While there are clearly nuggets for the “war on woke” brigade to get their teeth into – the description of slavery as “not only being about profit and suffering” springs to mind – there are also recommendations that echo findings of aforementioned reviews.

For example, the 2017 Lammy Review into discrimination in the criminal justice system analysed disproportionate use of stop and search on black people, citing Northamptonshire Police Force’s enhanced scrutiny of the practice as a favourable case study. The Race Commission recommends greater scrutiny of the practice through body-worn video footage, with officers who have their cameras off providing a written reason to the individual who was stopped as well as their supervising officer (and “misconduct procedures” for serious instances of misuse).
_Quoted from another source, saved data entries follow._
Estimates for ideal, clean interfaces

Rb2CaH4 (001) (I4/mmm) on PbTiO3 (100) (P4mm) by surrogate r2SCAN+rVV10 → ideal work of separation 0.55 J/m2
V6Si5 (010) (Ibam) on NbAu2 (10-10) (P6/mmm) by surrogate r2SCAN+rVV10 → ideal work of separation 4.43 J/m2
Pd3Sn (100) (Pm-3m) on Cu2CdGeTe4 (001) (I-42m) by surrogate r2SCAN+rVV10 (remark: this method failed a lab check: work of separation) → ideal work of separation 2.03 J/m2
Th (110) (Fm-3m) on K3AuO (100) (Pm-3m) by surrogate r2SCAN+rVV10 (remark: this method failed a lab check: work of separation) → ideal work of separation 1.47 J/m2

Machine-learning estimates, not calculations

HfO2 in Pca21, nearest-neighbor pair of Ti substituting for Hf and a B atom occupying a Hf site / estimated HSE06 / binding energy of the complex formed via B_Hf(-1) + Ti_Hf(-2) → B_Hf–Ti_Hf(-3): 0.18 eV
Surrogate-model predictions

{"compound": "Pmmn Cu3Sn(100) on P42/mnm TaO2(110)", "method": "ML-predicted r²SCAN+rVV10", "interfacial work of separation [J/m²]": 1.1}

These calculated values have been blurred a little, so none is exact

Q: What does approximate HSE06 give for the Hf vacancy next to the V_O defect in polar orthorhombic HfO2 (remark: the host may rearrange around v_Hf–v_O(0))?
A: The transition level above valence band (0/-2) is 1.38 eV.

Q: What does approximate HSE06 give for Cl on O's site next to Zr on Al's site in α-Al2O3 (space group R-3c) (remark: Cl_O–Zr_Al(-1) has rearranged away from the named sites; the host may rearrange around Cl_O–Zr_Al(-1); Cl_O–Zr_Al(-2) has rearranged away from the named sites; the host may rearrange around Cl_O–Zr_Al(-2))?
A: The -1/-2 charge-state transition energy above the VBM is 7.8 eV.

Many of the Race Commission’s recommendations contradict its own headlines and implicitly accept the existence of systemic racism: the application of the Equality Act to potentially discriminatory “algorithmic decision-making” is just one example.

There are also proposals that run against the “war on woke” narrative. For example, the development of a pilot to divert offences of low-level Class B drug possession – which disproportionately affect ethnic minority young people – into public health solutions.

Yet the evidence-heavy, action-light history of reviews into British racism suggests these may be patchily enacted or left to exist only on paper – forever buried beneath headline-hungry right-wing virtue signalling.